- _Requirement_: Your task is to find every line of the data that holds the string "modulus" and copy it.

»»

Task: estimate the SCAN+rVV10 result for tantalum tungsten molybdenum sulfide (TaWMo$_{2}$S$_{8}$) (space group P3m1, No. 156).
Answer: density of states within about 0.4 eV of the Fermi level 0.178 states/eV per atom

Q: What does r2SCAN give for hafnium aluminum carbide (HfAlC$_{2}$) (space group P4/mmm, No. 123) (uniaxial strain ε = -2.4% along [001])?
A: The volume is 11.3 Å³ per atom.

Q: What does PBEsol give for CoIrGe2Si2 (space group R-3m)?
A: The lowest optical phonon at the zone centre (negative if imaginary) is 87.92 cm⁻¹.

Q: What does LDA give for VGa intermetallic (space group Cmcm, No. 63)?
A: The volume is 13.4 Å³ per atom.

Q: What does MN15-L give for CaLa intermetallic (space group P-6m2, No. 187)?
A: The density of states within about 0.2 eV of the Fermi level is 1.603 states/eV per atom and the mean Fermi velocity is 2.511 10⁵ m/s.

Task: estimate the r2SCAN+rVV10 result for Zr$_{2}$Ni$_{2}$GeSi (space group P4mm, No. 99) (lattice parameters set to Nb$_{2}$Ni$_{2}$GeSi values).
Answer: density of states within about 0.2 eV of the Fermi level 0.558 states/eV per atom

Q: What does SevenNet-0 (machine-learned potential) give for zinc bismuth tin oxide (ZnBi$_{2}$SnO$_{6}$) (space group R3, No. 146)?
A: The shear modulus (Hill average) is 27.00 GPa, the Young's modulus (Hill average) is 73.14 GPa, the elastic constant C11 is 165.2 GPa, the elastic constant C12 is 103.2 GPa, the elastic constant C13 is 40.37 GPa and the elastic constant C33 is 104.4 GPa.

Task: estimate the PET-OMat-S (machine-learned potential) result for Sn$_{4}$AsSbBr$_{2}$ (space group P2/m, No. 10) (lattice parameters set to Pb$_{4}$AsSbBr$_{2}$ values) (remark: without LO-TO splitting).
Answer: top optical phonon 124 cm⁻¹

First-principles data

crystal; symmetry; system; functional; result; measured
Hg1 S1 Se1 Zn1; R3m, rhombohedral; +3% biaxial strain in the (0001) plane; Stillinger-Weber (force field); "total energy per atom referenced to zero strain 15.26 meV atom⁻¹; mean in-plane stress σ_∥ (positive = tensile) 3.425 GPa"; -
Pd1 Si2 Zr2; P4/mbm, tetragonal; -; SOGGA; total energy with respect to the C2/m structure 20.67 meV atom⁻¹; -
Ag1 Cu3 Ru2; Amm2, orthorhombic; +1.5% uniaxial strain along [001]; AM05; "near-Fermi-level density of states (DOS, window half-width ≈ 0.2 eV) 1.137 states/eV per atom; total energy per atom referenced to zero strain 1.461 meV atom⁻¹; uniaxial stress σ (positive in tension) 2.353 GPa"; -
Au2 Mg1 Si1 Te4; I-42m, tetragonal; -; HSE06; ΔE_f -0.31 eV per atom; -
Be2 Se2 Te1 Zn1; I-4m2, tetragonal; -; SevenNet-0 (machine-learned potential); "C44 32.83 GPa; Poisson's ratio (Voigt–Reuss–Hill average) 0.325; longitudinal sound velocity v_l (polycrystalline) 4.658 km s⁻¹; aggregate shear-wave velocity V_S 2.372 km s⁻¹; θ_D^el 285.9 K"; -
C10H8Br2Fe; P21; at 2 GPa; rVV10; volume per atom 10.2 A^3/atom; C10H8Br2Fe (P21) at ambient pressure: volume = 11.53 Å³/atom (100 K, diffraction)
Mo3 Pt2; P63/mmc, hexagonal; -; HSE06; near-Fermi-level density of states (DOS, window half-width ≈ 0.2 eV) 0.937 states/eV per atom; -
Eu1 Se1 Sn1 Te1; I-4m2, tetragonal; -; MACE-MPA-0 (machine-learned potential); softest optical mode frequency at q = 0 (negative if unstable) -65.71 1/cm; -
Hf1 Pd2 Se6; C2/m, monoclinic; -2% biaxial strain in the (010) plane; r2SCAN; near-Fermi-level density of states (DOS, window half-width ≈ 0.2 eV) 0.122 states/eV per atom; -
Co1 Pt7; Fm-3m, cubic; -; SevenNet-0 (machine-learned potential); bulk modulus 236 GPa; -
Fe5 Mn1 Pt6; Cmmm, orthorhombic; -; PET-OMat-S (machine-learned potential); bulk modulus 173 GPa; -
LiZrCoPb; P4222; -; BEEF-vdW; "near-Fermi-level density of states (DOS, window half-width ≈ 0.4 eV) 0.554 states/eV per atom; spin polarization near the Fermi level -28.16 %; highest spin magnetic moment among all atomic sites 0.829 Bohr magnetons"; -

C15 Au$_{2}$Na, pressure: 2.5 GPa; PBEsol; lattice parameter a: 7.771 Å; mass density: 11.80 g/cc; mean nearest-neighbour (NN) spacing: 2.906 Å; shortest Au nearest-neighbour distance: 2.748 Å; maximum distance from Au to its first-shell neighbors: 2.748 Å; volume strain ε$_{V}$: -2.630 % [measured: Au2Na (C15 (Cu2Mg type), Fd-3m) at ambient pressure: a = 7.79 Å]
tetragonal FeCrTeO$_{6}$ (P4$_{2}$nm, #102); PBE+U; lattice parameter a: 4.652 Å; c-axis lattice parameter: 9.190 Å
CaCdSn2 (P4/mmm), -1.2% biaxial strain in the (001) plane; PBE; lattice parameter a: 4.732 Å; c-axis lattice parameter: 4.626 Å; mass density: 6.250 g/cc; mean nearest-neighbour (NN) spacing: 3.309 Å; shortest Ca nearest-neighbour distance: 3.309 Å; maximum distance from Ca to its first-shell neighbors: 3.346 Å
orthorhombic La-123, (001) biaxial strain, ε = -0.8%; PBEsol; lattice parameter a: 3.826 Å; b-axis length: 3.876 Å; c-axis lattice parameter: 11.71 Å; mass density: 6.851 g/cc; mean nearest-neighbour (NN) spacing: 2.085 Å; shortest O nearest-neighbour distance: 1.855 Å [measured: Ba2LaCu3O7 (Pmmm): a = 3.897, b = 3.934, c = 11.791 Å (X-ray powder diffraction, on the paper's own axes)]
monoclinic Hg$_{6}$S$_{2}$SeTe$_{3}$ (Cm, #8), (001) biaxial strain, ε = -1%; LDA; lattice parameter a: 16.01 Å; b-axis length: 4.331 Å; c-axis lattice parameter: 10.53 Å; mass density: 8.167 g/cc; mean nearest-neighbour (NN) spacing: 2.608 Å; shortest Se nearest-neighbour distance: 2.625 Å
Zr4VC5 (R-3m), -0.75% biaxial strain in the (0001) plane; PBEsol; lattice parameter a: 3.213 Å; c-axis lattice parameter: 39.56 Å; mass density: 6.704 g/cc; mean nearest-neighbour (NN) spacing: 2.263 Å; shortest V nearest-neighbour distance: 2.166 Å; maximum distance from V to its first-shell neighbors: 2.166 Å
CoPtAgAl (P4mm); PBE (remark: doubtful); lattice parameter a: 2.867 Å; c-axis lattice parameter: 7.024 Å
rhombohedral NbTaLi$_{2}$O$_{6}$ (R3, #146), (0001) biaxial strain, ε = -1.5%; PBEsol; lattice parameter a: 5.123 Å; c-axis lattice parameter: 14.26 Å; mass density: 5.897 g/cc; mean nearest-neighbour (NN) spacing: 1.934 Å; shortest Nb nearest-neighbour distance: 1.886 Å; maximum distance from Nb to its first-shell neighbors: 2.104 Å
DFT results

Within DFT-HSE06, Sc2V6O9 (#12) is found to have a net magnetic moment of 0.00 μB per atom. RhZnAl (#107) was studied in DFT-PBEsol, where its net magnetic moment equals 0.00 μB per atom.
{"formula": "monoclinic CoNbHfSi₂", "sg": "C2/m, #12", "case": "(20-1)-oriented surface, terminated by Hf over NbSi", "xc": "DFT (r2SCAN)", "mean tensile surface stress (τ11 + τ22)/2 [N/m]": 1.1}
{"formula": "tetragonal La₂PS", "sg": "P4/mmm, #123", "case": "(100)-oriented surface, terminated by half a layer of LaP over LaS", "xc": "r²SCAN+rVV10", "work function φ [eV]": 2.68}
{"formula": "cubic YLa₃O₆", "sg": "Ia-3, #206", "case": "vacant O site (Va_O), Δμ at the growth limit of lowest defect ΔHf", "xc": "r²SCAN with HSE06 band edges", "remark": "further charges may be stable", "formation energy at the VBM for charge state +2 [eV]": -6.32, "formation energy at the VBM for charge state +1 [eV]": -3.48, "formation energy at the VBM for charge state 0 [eV]": 0.46}
{"formula": "tetragonal Zn₅PtZr", "sg": "P4/mmm, #123", "case": "(001)-oriented surface, terminated by half a layer of Pt over 2 Zn", "xc": "DFT (r2SCAN)", "work function φ [eV]": 4.15}
{"formula": "monoclinic ZrO2", "sg": "P21/c", "case": "Cl on O's site next to Y on Zr's site", "xc": "hybrid DFT (HSE06)", "remark": "the host may rearrange around Cl_O–Y_Zr(+2)", "metastable trap level Et − Ev (+3/+2) [eV]": 0.17, "metastable trap depth Ec − Et (+3/+2) [eV]": 5.03, "metastable trap level Et − Ev (+2/+1) [eV]": 0.90, "metastable trap depth Ec − Et (+2/+1) [eV]": 4.30}
{"formula": "orthorhombic Ti₂NiO₅", "sg": "Cmcm, #63", "case": "(100)-oriented surface, terminated by Ti2NiO5 over Ti2NiO5, from the bulk band edges", "xc": "r²SCAN+U", "ionization potential [eV]": 6.34}
{"formula": "tetragonal Mo₄ThK₄O₁₆", "sg": "I4₁/a, #88", "case": "(100)-oriented surface, terminated by O (out of MoO) over K, O, Mo (out of MoO) and 2 O, from the bulk band edges", "xc": "DFT (r2SCAN)", "ionization potential [eV]": 7.22}
{"formula": "4H-AlN", "sg": "P63mc", "case": "N on Al's site, site 2a at 0 0 0", "xc": "r²SCAN with HSE06 band edges", "remark": "further charges may be stable", "unpaired electron count at charge +2": 0.00, "unpaired electron count at charge +1": 1, "unpaired electron count at charge 0": 0.00, "unpaired electron count at charge -1": 1}
{"formula": "tetragonal Y₄Si₂O₇S₃", "sg": "I4₁/amd, #141", "case": "vacant O site (Va_O), 32i, frac. coords. 0.12 0.11 0.04, growth conditions minimizing the defect's E_form", "xc": "r²SCAN with HSE06 band edges", "remark": "further charges may be stable", "formation energy at the VBM for charge state +2 [eV]": -1.88, "formation energy at the VBM for charge state +1 [eV]": 0.09, "formation energy at the VBM for charge state 0 [eV]": 1.16}
{"formula": "zinc blende InP", "sg": "F-43m, #216", "case": "O incorporated on the P sublattice (O_P)", "xc": "hybrid DFT (HSE06)", "remark": "at or just beyond a band edge in HSE06", "trap level Et − Ev (0/−1) [eV]": 1.43, "trap depth Ec − Et (0/−1) [eV]": -0.08}
{"formula": "trigonal Tb₂SiCl₂", "sg": "P-3m1, #164", "case": "H interstitial defect (Hᵢ)", "xc": "r²SCAN+rVV10 with HSE06 band edges", "remark": "4f levels left out", "trap level Et − Ev (+1/0) [eV]": 0.18, "trap depth Ec − Et (+1/0) [eV]": 0.01}
{"formula": "tetragonal ordered ZnSe₀.₅S₀.₅", "sg": "P-4m2, #115", "case": "vanadium incorporated on the Zn sublattice, Δμ at the growth limit of lowest defect ΔHf", "xc": "r²SCAN with HSE06 band edges", "formation energy at the VBM for charge state +3 [eV]": 0.36, "formation energy at the VBM for charge state +2 [eV]": -0.13, "formation energy at the VBM for charge state +1 [eV]": -0.28, "formation energy at the VBM for charge state 0 [eV]": 1.27, "formation energy at the VBM for charge state -1 [eV]": 4.39}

««

- _Solution for this exercise_:
A: The shear modulus (Hill average) is 27.00 GPa, the Young's modulus (Hill average) is 73.14 GPa, the elastic constant C11 is 165.2 GPa, the elastic constant C12 is 103.2 GPa, the elastic constant C13 is 40.37 GPa and the elastic constant C33 is 104.4 GPa.
Co1 Pt7; Fm-3m, cubic; -; SevenNet-0 (machine-learned potential); bulk modulus 236 GPa; -
Fe5 Mn1 Pt6; Cmmm, orthorhombic; -; PET-OMat-S (machine-learned potential); bulk modulus 173 GPa; -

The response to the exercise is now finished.